Reproduce each entry below exactly as it appears.

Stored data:
━━━━━━━━
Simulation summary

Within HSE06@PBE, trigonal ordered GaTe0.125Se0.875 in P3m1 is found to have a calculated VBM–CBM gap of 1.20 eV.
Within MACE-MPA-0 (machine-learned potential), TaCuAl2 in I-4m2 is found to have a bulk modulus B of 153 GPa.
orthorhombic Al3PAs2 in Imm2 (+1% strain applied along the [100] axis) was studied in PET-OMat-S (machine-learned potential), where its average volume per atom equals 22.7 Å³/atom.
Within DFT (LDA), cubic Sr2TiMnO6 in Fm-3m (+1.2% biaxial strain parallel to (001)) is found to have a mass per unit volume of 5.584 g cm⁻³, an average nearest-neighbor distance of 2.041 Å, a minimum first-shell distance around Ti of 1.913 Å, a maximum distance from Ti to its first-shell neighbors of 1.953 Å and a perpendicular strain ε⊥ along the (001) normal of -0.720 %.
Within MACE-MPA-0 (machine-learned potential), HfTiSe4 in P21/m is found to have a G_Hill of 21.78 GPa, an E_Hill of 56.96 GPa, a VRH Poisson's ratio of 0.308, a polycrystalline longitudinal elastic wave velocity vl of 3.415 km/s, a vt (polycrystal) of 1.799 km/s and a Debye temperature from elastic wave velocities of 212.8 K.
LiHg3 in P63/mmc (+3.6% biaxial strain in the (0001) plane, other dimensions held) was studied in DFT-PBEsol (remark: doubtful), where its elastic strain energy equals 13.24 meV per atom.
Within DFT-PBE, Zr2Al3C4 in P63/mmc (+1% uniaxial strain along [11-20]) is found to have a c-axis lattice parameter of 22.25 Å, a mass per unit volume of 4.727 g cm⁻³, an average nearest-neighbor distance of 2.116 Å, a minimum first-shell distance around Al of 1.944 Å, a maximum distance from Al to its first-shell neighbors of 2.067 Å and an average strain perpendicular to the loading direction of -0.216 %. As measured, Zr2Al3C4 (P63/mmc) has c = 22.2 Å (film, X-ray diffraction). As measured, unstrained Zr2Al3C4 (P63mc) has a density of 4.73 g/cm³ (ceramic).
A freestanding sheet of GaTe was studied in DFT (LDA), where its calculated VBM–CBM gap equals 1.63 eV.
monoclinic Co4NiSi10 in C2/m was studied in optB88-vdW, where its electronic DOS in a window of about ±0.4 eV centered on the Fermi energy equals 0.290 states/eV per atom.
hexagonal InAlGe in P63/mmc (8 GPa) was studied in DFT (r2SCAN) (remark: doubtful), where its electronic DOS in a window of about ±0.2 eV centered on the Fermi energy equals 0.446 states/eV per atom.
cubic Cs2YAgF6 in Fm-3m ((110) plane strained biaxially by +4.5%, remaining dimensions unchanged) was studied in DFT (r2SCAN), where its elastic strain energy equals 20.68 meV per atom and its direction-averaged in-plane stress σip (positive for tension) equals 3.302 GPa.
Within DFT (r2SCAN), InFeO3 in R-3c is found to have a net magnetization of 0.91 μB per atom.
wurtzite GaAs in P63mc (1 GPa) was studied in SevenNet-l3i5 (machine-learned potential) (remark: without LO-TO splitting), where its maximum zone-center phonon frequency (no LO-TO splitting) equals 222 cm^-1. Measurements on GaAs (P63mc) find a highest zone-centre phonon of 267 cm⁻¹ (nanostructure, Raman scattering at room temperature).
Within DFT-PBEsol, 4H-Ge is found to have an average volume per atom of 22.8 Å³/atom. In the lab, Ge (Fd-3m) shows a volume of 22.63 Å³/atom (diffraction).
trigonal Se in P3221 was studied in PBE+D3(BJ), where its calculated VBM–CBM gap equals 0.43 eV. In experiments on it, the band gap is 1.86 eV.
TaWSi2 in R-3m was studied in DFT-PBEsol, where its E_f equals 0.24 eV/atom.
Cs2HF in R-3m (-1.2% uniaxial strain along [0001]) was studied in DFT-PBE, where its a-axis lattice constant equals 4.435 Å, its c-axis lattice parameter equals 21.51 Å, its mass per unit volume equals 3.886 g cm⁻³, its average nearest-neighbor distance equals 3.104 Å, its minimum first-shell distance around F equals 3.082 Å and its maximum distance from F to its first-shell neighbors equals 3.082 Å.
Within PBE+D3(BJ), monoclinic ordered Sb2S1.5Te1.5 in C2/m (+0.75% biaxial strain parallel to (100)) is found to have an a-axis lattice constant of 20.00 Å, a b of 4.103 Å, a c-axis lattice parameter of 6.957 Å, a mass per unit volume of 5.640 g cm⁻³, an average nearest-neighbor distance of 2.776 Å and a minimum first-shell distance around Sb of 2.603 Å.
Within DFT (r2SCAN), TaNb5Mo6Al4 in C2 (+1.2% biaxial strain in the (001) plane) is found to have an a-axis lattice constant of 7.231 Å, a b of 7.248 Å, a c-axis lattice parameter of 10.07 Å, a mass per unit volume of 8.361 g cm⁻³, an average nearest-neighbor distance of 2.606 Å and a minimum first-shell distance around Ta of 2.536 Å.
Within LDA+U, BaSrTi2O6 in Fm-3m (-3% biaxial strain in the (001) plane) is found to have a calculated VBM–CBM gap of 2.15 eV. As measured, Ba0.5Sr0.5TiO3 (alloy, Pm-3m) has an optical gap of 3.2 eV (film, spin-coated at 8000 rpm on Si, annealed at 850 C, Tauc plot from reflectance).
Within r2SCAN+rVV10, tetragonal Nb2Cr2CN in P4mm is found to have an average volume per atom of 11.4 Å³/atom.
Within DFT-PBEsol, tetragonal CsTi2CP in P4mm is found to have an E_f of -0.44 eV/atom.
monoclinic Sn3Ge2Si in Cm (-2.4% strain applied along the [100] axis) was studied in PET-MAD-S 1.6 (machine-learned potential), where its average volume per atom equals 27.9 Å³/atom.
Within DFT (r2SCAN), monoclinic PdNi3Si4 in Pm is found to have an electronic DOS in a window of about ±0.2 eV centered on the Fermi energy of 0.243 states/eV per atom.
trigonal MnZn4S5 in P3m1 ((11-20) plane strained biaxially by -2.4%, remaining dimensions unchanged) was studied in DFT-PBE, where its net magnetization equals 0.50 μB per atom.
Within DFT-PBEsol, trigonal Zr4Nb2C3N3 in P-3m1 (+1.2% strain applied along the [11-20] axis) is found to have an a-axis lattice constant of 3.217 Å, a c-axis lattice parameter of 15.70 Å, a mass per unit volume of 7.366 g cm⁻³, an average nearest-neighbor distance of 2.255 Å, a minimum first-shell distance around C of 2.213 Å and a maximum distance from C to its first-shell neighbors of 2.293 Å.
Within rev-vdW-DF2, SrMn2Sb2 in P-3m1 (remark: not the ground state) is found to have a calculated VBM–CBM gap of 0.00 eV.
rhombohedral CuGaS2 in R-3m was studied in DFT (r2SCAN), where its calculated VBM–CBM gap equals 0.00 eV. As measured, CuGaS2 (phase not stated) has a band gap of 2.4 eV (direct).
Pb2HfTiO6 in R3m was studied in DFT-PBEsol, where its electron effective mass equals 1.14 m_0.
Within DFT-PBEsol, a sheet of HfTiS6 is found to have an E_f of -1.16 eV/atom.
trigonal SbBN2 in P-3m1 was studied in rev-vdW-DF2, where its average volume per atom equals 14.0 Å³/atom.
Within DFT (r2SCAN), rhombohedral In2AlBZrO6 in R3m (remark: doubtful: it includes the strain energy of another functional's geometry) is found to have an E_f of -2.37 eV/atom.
━━━━━━━━
SOLUTION TO THIS TASK
Simulation summary

Within HSE06@PBE, trigonal ordered GaTe0.125Se0.875 in P3m1 is found to have a calculated VBM–CBM gap of 1.20 eV.
Within MACE-MPA-0 (machine-learned potential), TaCuAl2 in I-4m2 is found to have a bulk modulus B of 153 GPa.
orthorhombic Al3PAs2 in Imm2 (+1% strain applied along the [100] axis) was studied in PET-OMat-S (machine-learned potential), where its average volume per atom equals 22.7 Å³/atom.
Within DFT (LDA), cubic Sr2TiMnO6 in Fm-3m (+1.2% biaxial strain parallel to (001)) is found to have a mass per unit volume of 5.584 g cm⁻³, an average nearest-neighbor distance of 2.041 Å, a minimum first-shell distance around Ti of 1.913 Å, a maximum distance from Ti to its first-shell neighbors of 1.953 Å and a perpendicular strain ε⊥ along the (001) normal of -0.720 %.
Within MACE-MPA-0 (machine-learned potential), HfTiSe4 in P21/m is found to have a G_Hill of 21.78 GPa, an E_Hill of 56.96 GPa, a VRH Poisson's ratio of 0.308, a polycrystalline longitudinal elastic wave velocity vl of 3.415 km/s, a vt (polycrystal) of 1.799 km/s and a Debye temperature from elastic wave velocities of 212.8 K.
LiHg3 in P63/mmc (+3.6% biaxial strain in the (0001) plane, other dimensions held) was studied in DFT-PBEsol (remark: doubtful), where its elastic strain energy equals 13.24 meV per atom.
Within DFT-PBE, Zr2Al3C4 in P63/mmc (+1% uniaxial strain along [11-20]) is found to have a c-axis lattice parameter of 22.25 Å, a mass per unit volume of 4.727 g cm⁻³, an average nearest-neighbor distance of 2.116 Å, a minimum first-shell distance around Al of 1.944 Å, a maximum distance from Al to its first-shell neighbors of 2.067 Å and an average strain perpendicular to the loading direction of -0.216 %. As measured, Zr2Al3C4 (P63/mmc) has c = 22.2 Å (film, X-ray diffraction). As measured, unstrained Zr2Al3C4 (P63mc) has a density of 4.73 g/cm³ (ceramic).
A freestanding sheet of GaTe was studied in DFT (LDA), where its calculated VBM–CBM gap equals 1.63 eV.
monoclinic Co4NiSi10 in C2/m was studied in optB88-vdW, where its electronic DOS in a window of about ±0.4 eV centered on the Fermi energy equals 0.290 states/eV per atom.
hexagonal InAlGe in P63/mmc (8 GPa) was studied in DFT (r2SCAN) (remark: doubtful), where its electronic DOS in a window of about ±0.2 eV centered on the Fermi energy equals 0.446 states/eV per atom.
cubic Cs2YAgF6 in Fm-3m ((110) plane strained biaxially by +4.5%, remaining dimensions unchanged) was studied in DFT (r2SCAN), where its elastic strain energy equals 20.68 meV per atom and its direction-averaged in-plane stress σip (positive for tension) equals 3.302 GPa.
Within DFT (r2SCAN), InFeO3 in R-3c is found to have a net magnetization of 0.91 μB per atom.
wurtzite GaAs in P63mc (1 GPa) was studied in SevenNet-l3i5 (machine-learned potential) (remark: without LO-TO splitting), where its maximum zone-center phonon frequency (no LO-TO splitting) equals 222 cm^-1. Measurements on GaAs (P63mc) find a highest zone-centre phonon of 267 cm⁻¹ (nanostructure, Raman scattering at room temperature).
Within DFT-PBEsol, 4H-Ge is found to have an average volume per atom of 22.8 Å³/atom. In the lab, Ge (Fd-3m) shows a volume of 22.63 Å³/atom (diffraction).
trigonal Se in P3221 was studied in PBE+D3(BJ), where its calculated VBM–CBM gap equals 0.43 eV. In experiments on it, the band gap is 1.86 eV.
TaWSi2 in R-3m was studied in DFT-PBEsol, where its E_f equals 0.24 eV/atom.
Cs2HF in R-3m (-1.2% uniaxial strain along [0001]) was studied in DFT-PBE, where its a-axis lattice constant equals 4.435 Å, its c-axis lattice parameter equals 21.51 Å, its mass per unit volume equals 3.886 g cm⁻³, its average nearest-neighbor distance equals 3.104 Å, its minimum first-shell distance around F equals 3.082 Å and its maximum distance from F to its first-shell neighbors equals 3.082 Å.
Within PBE+D3(BJ), monoclinic ordered Sb2S1.5Te1.5 in C2/m (+0.75% biaxial strain parallel to (100)) is found to have an a-axis lattice constant of 20.00 Å, a b of 4.103 Å, a c-axis lattice parameter of 6.957 Å, a mass per unit volume of 5.640 g cm⁻³, an average nearest-neighbor distance of 2.776 Å and a minimum first-shell distance around Sb of 2.603 Å.
Within DFT (r2SCAN), TaNb5Mo6Al4 in C2 (+1.2% biaxial strain in the (001) plane) is found to have an a-axis lattice constant of 7.231 Å, a b of 7.248 Å, a c-axis lattice parameter of 10.07 Å, a mass per unit volume of 8.361 g cm⁻³, an average nearest-neighbor distance of 2.606 Å and a minimum first-shell distance around Ta of 2.536 Å.
Within LDA+U, BaSrTi2O6 in Fm-3m (-3% biaxial strain in the (001) plane) is found to have a calculated VBM–CBM gap of 2.15 eV. As measured, Ba0.5Sr0.5TiO3 (alloy, Pm-3m) has an optical gap of 3.2 eV (film, spin-coated at 8000 rpm on Si, annealed at 850 C, Tauc plot from reflectance).
Within r2SCAN+rVV10, tetragonal Nb2Cr2CN in P4mm is found to have an average volume per atom of 11.4 Å³/atom.
Within DFT-PBEsol, tetragonal CsTi2CP in P4mm is found to have an E_f of -0.44 eV/atom.
monoclinic Sn3Ge2Si in Cm (-2.4% strain applied along the [100] axis) was studied in PET-MAD-S 1.6 (machine-learned potential), where its average volume per atom equals 27.9 Å³/atom.
Within DFT (r2SCAN), monoclinic PdNi3Si4 in Pm is found to have an electronic DOS in a window of about ±0.2 eV centered on the Fermi energy of 0.243 states/eV per atom.
trigonal MnZn4S5 in P3m1 ((11-20) plane strained biaxially by -2.4%, remaining dimensions unchanged) was studied in DFT-PBE, where its net magnetization equals 0.50 μB per atom.
Within DFT-PBEsol, trigonal Zr4Nb2C3N3 in P-3m1 (+1.2% strain applied along the [11-20] axis) is found to have an a-axis lattice constant of 3.217 Å, a c-axis lattice parameter of 15.70 Å, a mass per unit volume of 7.366 g cm⁻³, an average nearest-neighbor distance of 2.255 Å, a minimum first-shell distance around C of 2.213 Å and a maximum distance from C to its first-shell neighbors of 2.293 Å.
Within rev-vdW-DF2, SrMn2Sb2 in P-3m1 (remark: not the ground state) is found to have a calculated VBM–CBM gap of 0.00 eV.
rhombohedral CuGaS2 in R-3m was studied in DFT (r2SCAN), where its calculated VBM–CBM gap equals 0.00 eV. As measured, CuGaS2 (phase not stated) has a band gap of 2.4 eV (direct).
Pb2HfTiO6 in R3m was studied in DFT-PBEsol, where its electron effective mass equals 1.14 m_0.
Within DFT-PBEsol, a sheet of HfTiS6 is found to have an E_f of -1.16 eV/atom.
trigonal SbBN2 in P-3m1 was studied in rev-vdW-DF2, where its average volume per atom equals 14.0 Å³/atom.
Within DFT (r2SCAN), rhombohedral In2AlBZrO6 in R3m (remark: doubtful: it includes the strain energy of another functional's geometry) is found to have an E_f of -2.37 eV/atom.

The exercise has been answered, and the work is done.